# The task:
Copy the records exactly, every one of them.

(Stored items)
Calculated properties

compound & symmetry & functional & calculated VBM–CBM gap [eV] & experimental value \\
\hline
EuKPSe$_4$ & P2$_1$/m, #11 & DFT (LDA) & 0.0 & band gap 1.88 eV \\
Crystal & Case & Method & Remark & Result \\
\hline
an isolated pair of neutral Zr and Lu atoms & lowest electronic state found, relative to the separate atoms & scalar-relativistic PBE0 & not checked against measurements & interaction energy at a separation of 1.4 Å 34.78 eV; interaction energy at a separation of 1.5 Å 21.89 eV; interaction energy at a separation of 1.6 Å 13.53 eV; interaction energy at a separation of 1.8 Å 4.327 eV; interaction energy at a separation of 2 Å 0.650 eV; interaction energy at a separation of 2.2 Å -0.831 eV \\
Mo–Bi pair (neutral atoms, isolated) & lowest-energy electronic solution found, vs. two non-interacting atoms & scalar-relativistic Hartree-Fock & not checked against measurements & interaction energy at a separation of 0.4 Å 7945.7 eV; interaction energy at a separation of 0.45 Å 5559.8 eV; interaction energy at a separation of 0.5 Å 4001.1 eV; interaction energy at a separation of 0.6 Å 2227.4 eV; interaction energy at a separation of 0.7 Å 1304.9 eV; interaction energy at a separation of 0.8 Å 780.0 eV \\
Pd–Ta pair (neutral atoms, isolated) & lowest-energy electronic solution found, vs. two non-interacting atoms & scalar-relativistic LDA & not checked against measurements; lacks spin-orbit coupling, which matters here & interaction energy at a separation of 1.8 Å -0.956 eV; interaction energy at a separation of 2 Å -3.668 eV; interaction energy at a separation of 2.2 Å -4.274 eV \\
F–Ta pair (neutral atoms, isolated) & lowest-energy electronic solution found, vs. two non-interacting atoms & scalar-relativistic r2SCAN & not checked against measurements & interaction energy at a separation of 0.2 Å 10263.5 eV; interaction energy at a separation of 0.25 Å 6285.5 eV; interaction energy at a separation of 0.3 Å 4063.4 eV; interaction energy at a separation of 0.35 Å 2696.9 eV; interaction energy at a separation of 0.4 Å 1850.8 eV; interaction energy at a separation of 0.45 Å 1311.6 eV \\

First-principles data

Calculations on Mn$_5$Ti$_4$W (P4/mmm, no. 123) with DFT (r2SCAN) (remark: doubtful) yield a magnetic moment of 0.21 Bohr magnetons per atom. Calculations on dicobalt germanide (Pnma, no. 62) with DFT (PBEsol) yield a magnetic moment of 0.25 Bohr magnetons per atom. Calculations on B$_2$Ir$_2$Tb (Fddd, no. 70) with PBEsol+SOC yield a magnetic moment of 1.15 Bohr magnetons per atom. With DFT (r2SCAN), we obtain for CoFePt$_6$ (Fm-3m, no. 225) a magnetic moment of 0.93 Bohr magnetons per atom. Calculations on the (10-10) surface of MnNi5 (P-62m) (7.4 Å film) with DFT (PBEsol) yield a magnetic moment of 1.10 Bohr magnetons per atom. Calculations on Ni$_5$Pd$_2$Pt$_2$ (C2/m, no. 12) with DFT (LDA) yield a magnetic moment of 0.52 Bohr magnetons per atom. With DFT (PBEsol), we obtain for In$_3$Pd$_2$PtU$_3$ (P-6, no. 174) a magnetic moment of 0.75 Bohr magnetons per atom. With PBEsol+SOC, we obtain for the MnNi$_3$ (0001) surface (P6$_3$/mmc, no. 194) (4.0 Å thick film) a magnetic moment of 1.40 Bohr magnetons per atom. Calculations on the Pd$_5$V$_2$ (001) surface (C2/c, no. 15) (7.0 Å thick film) with TASK yield a magnetic moment of 0.69 Bohr magnetons per atom. Calculations on AlFe$_{12}$Ir$_2$Sn (P2/m, no. 10) with DFT (PBEsol) yield a magnetic moment of 1.82 Bohr magnetons per atom. Calculations on Co$_3$Pt$_4$W$_2$ (C2/m, no. 12) with DFT (r2SCAN) yield a magnetic moment of 0.42 Bohr magnetons per atom. Calculations on the GeMn$_2$Ta (110) surface (Fm-3m, no. 225) (4.2 Å thick film) with DFT (r2SCAN) yield a magnetic moment of 1.30 Bohr magnetons per atom. Calculations on the Ga$_2$Mn$_2$Si (10-10) surface (P-3m1, no. 164) (10.4 Å thick film) with DFT (PBEsol) yield a magnetic moment of 0.81 Bohr magnetons per atom. With DFT (PBEsol), we obtain for the CrMn$_2$Si (110) surface (Fm-3m, no. 225) (5.9 Å thick film) (remark: doubtful) a magnetic moment of 0.36 Bohr magnetons per atom. With HISS, we obtain for the Ga$_4$Mn$_3$ (0001) surface (R-3m, no. 166) (6.5 Å thick film) a magnetic moment of 1.64 Bohr magnetons per atom. With DFT (PBEsol), we obtain for the (100) surface of dysprosium iron silicide (DyFe4Si2) (P4_2/mnm) (10.4 Å film) a magnetic moment of 1.32 Bohr magnetons per atom. With r2SCAN+rVV10, we obtain for the FeLaSi$_3$ (100) surface (I4mm, no. 107) (4.1 Å thick film) a magnetic moment of 0.56 Bohr magnetons per atom. Calculations on CNaNpO$_5$ (Pmn2$_1$, no. 31) with DFT (PBEsol) yield a magnetic moment of 0.25 Bohr magnetons per atom. With rVV10+SOC, we obtain for a sheet of MnCoSe2 (P-4m2) (1 layer) (remark: doubtful) a magnetic moment of 0.32 Bohr magnetons per atom. Calculations on Co$_2$ScZn (Cmcm, no. 63) with optB88-vdW yield a magnetic moment of 0.00 Bohr magnetons per atom. With mBEEF, we obtain for Mg4Sc4CoNi (Cmmm) a magnetic moment of 0.15 Bohr magnetons per atom. Calculations on the Co$_2$Fe$_3$Pt (10-10) surface (P-3m1, no. 164) (14.0 Å thick film) with hybrid DFT (HSE06) (remark: doubtful: the cells may differ in a second way, such as a distortion that only some of them made, so their differences needn't come from the stated change) yield a magnetic moment of 2.33 Bohr magnetons per atom. Calculations on NpFe2Si2 (I4/mmm) with DFT (PBEsol) yield a magnetic moment of 0.54 Bohr magnetons per atom. With HSE12, we obtain for the Co$_2$Mo$_2$W (110) surface (I4mm, no. 107) (8.8 Å thick film) a magnetic moment of 0.53 Bohr magnetons per atom.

# Written answer:
Calculated properties

compound & symmetry & functional & calculated VBM–CBM gap [eV] & experimental value \\
\hline
EuKPSe$_4$ & P2$_1$/m, #11 & DFT (LDA) & 0.0 & band gap 1.88 eV \\
Crystal & Case & Method & Remark & Result \\
\hline
an isolated pair of neutral Zr and Lu atoms & lowest electronic state found, relative to the separate atoms & scalar-relativistic PBE0 & not checked against measurements & interaction energy at a separation of 1.4 Å 34.78 eV; interaction energy at a separation of 1.5 Å 21.89 eV; interaction energy at a separation of 1.6 Å 13.53 eV; interaction energy at a separation of 1.8 Å 4.327 eV; interaction energy at a separation of 2 Å 0.650 eV; interaction energy at a separation of 2.2 Å -0.831 eV \\
Mo–Bi pair (neutral atoms, isolated) & lowest-energy electronic solution found, vs. two non-interacting atoms & scalar-relativistic Hartree-Fock & not checked against measurements & interaction energy at a separation of 0.4 Å 7945.7 eV; interaction energy at a separation of 0.45 Å 5559.8 eV; interaction energy at a separation of 0.5 Å 4001.1 eV; interaction energy at a separation of 0.6 Å 2227.4 eV; interaction energy at a separation of 0.7 Å 1304.9 eV; interaction energy at a separation of 0.8 Å 780.0 eV \\
Pd–Ta pair (neutral atoms, isolated) & lowest-energy electronic solution found, vs. two non-interacting atoms & scalar-relativistic LDA & not checked against measurements; lacks spin-orbit coupling, which matters here & interaction energy at a separation of 1.8 Å -0.956 eV; interaction energy at a separation of 2 Å -3.668 eV; interaction energy at a separation of 2.2 Å -4.274 eV \\
F–Ta pair (neutral atoms, isolated) & lowest-energy electronic solution found, vs. two non-interacting atoms & scalar-relativistic r2SCAN & not checked against measurements & interaction energy at a separation of 0.2 Å 10263.5 eV; interaction energy at a separation of 0.25 Å 6285.5 eV; interaction energy at a separation of 0.3 Å 4063.4 eV; interaction energy at a separation of 0.35 Å 2696.9 eV; interaction energy at a separation of 0.4 Å 1850.8 eV; interaction energy at a separation of 0.45 Å 1311.6 eV \\

First-principles data

Calculations on Mn$_5$Ti$_4$W (P4/mmm, no. 123) with DFT (r2SCAN) (remark: doubtful) yield a magnetic moment of 0.21 Bohr magnetons per atom. Calculations on dicobalt germanide (Pnma, no. 62) with DFT (PBEsol) yield a magnetic moment of 0.25 Bohr magnetons per atom. Calculations on B$_2$Ir$_2$Tb (Fddd, no. 70) with PBEsol+SOC yield a magnetic moment of 1.15 Bohr magnetons per atom. With DFT (r2SCAN), we obtain for CoFePt$_6$ (Fm-3m, no. 225) a magnetic moment of 0.93 Bohr magnetons per atom. Calculations on the (10-10) surface of MnNi5 (P-62m) (7.4 Å film) with DFT (PBEsol) yield a magnetic moment of 1.10 Bohr magnetons per atom. Calculations on Ni$_5$Pd$_2$Pt$_2$ (C2/m, no. 12) with DFT (LDA) yield a magnetic moment of 0.52 Bohr magnetons per atom. With DFT (PBEsol), we obtain for In$_3$Pd$_2$PtU$_3$ (P-6, no. 174) a magnetic moment of 0.75 Bohr magnetons per atom. With PBEsol+SOC, we obtain for the MnNi$_3$ (0001) surface (P6$_3$/mmc, no. 194) (4.0 Å thick film) a magnetic moment of 1.40 Bohr magnetons per atom. Calculations on the Pd$_5$V$_2$ (001) surface (C2/c, no. 15) (7.0 Å thick film) with TASK yield a magnetic moment of 0.69 Bohr magnetons per atom. Calculations on AlFe$_{12}$Ir$_2$Sn (P2/m, no. 10) with DFT (PBEsol) yield a magnetic moment of 1.82 Bohr magnetons per atom. Calculations on Co$_3$Pt$_4$W$_2$ (C2/m, no. 12) with DFT (r2SCAN) yield a magnetic moment of 0.42 Bohr magnetons per atom. Calculations on the GeMn$_2$Ta (110) surface (Fm-3m, no. 225) (4.2 Å thick film) with DFT (r2SCAN) yield a magnetic moment of 1.30 Bohr magnetons per atom. Calculations on the Ga$_2$Mn$_2$Si (10-10) surface (P-3m1, no. 164) (10.4 Å thick film) with DFT (PBEsol) yield a magnetic moment of 0.81 Bohr magnetons per atom. With DFT (PBEsol), we obtain for the CrMn$_2$Si (110) surface (Fm-3m, no. 225) (5.9 Å thick film) (remark: doubtful) a magnetic moment of 0.36 Bohr magnetons per atom. With HISS, we obtain for the Ga$_4$Mn$_3$ (0001) surface (R-3m, no. 166) (6.5 Å thick film) a magnetic moment of 1.64 Bohr magnetons per atom. With DFT (PBEsol), we obtain for the (100) surface of dysprosium iron silicide (DyFe4Si2) (P4_2/mnm) (10.4 Å film) a magnetic moment of 1.32 Bohr magnetons per atom. With r2SCAN+rVV10, we obtain for the FeLaSi$_3$ (100) surface (I4mm, no. 107) (4.1 Å thick film) a magnetic moment of 0.56 Bohr magnetons per atom. Calculations on CNaNpO$_5$ (Pmn2$_1$, no. 31) with DFT (PBEsol) yield a magnetic moment of 0.25 Bohr magnetons per atom. With rVV10+SOC, we obtain for a sheet of MnCoSe2 (P-4m2) (1 layer) (remark: doubtful) a magnetic moment of 0.32 Bohr magnetons per atom. Calculations on Co$_2$ScZn (Cmcm, no. 63) with optB88-vdW yield a magnetic moment of 0.00 Bohr magnetons per atom. With mBEEF, we obtain for Mg4Sc4CoNi (Cmmm) a magnetic moment of 0.15 Bohr magnetons per atom. Calculations on the Co$_2$Fe$_3$Pt (10-10) surface (P-3m1, no. 164) (14.0 Å thick film) with hybrid DFT (HSE06) (remark: doubtful: the cells may differ in a second way, such as a distortion that only some of them made, so their differences needn't come from the stated change) yield a magnetic moment of 2.33 Bohr magnetons per atom. Calculations on NpFe2Si2 (I4/mmm) with DFT (PBEsol) yield a magnetic moment of 0.54 Bohr magnetons per atom. With HSE12, we obtain for the Co$_2$Mo$_2$W (110) surface (I4mm, no. 107) (8.8 Å thick film) a magnetic moment of 0.53 Bohr magnetons per atom.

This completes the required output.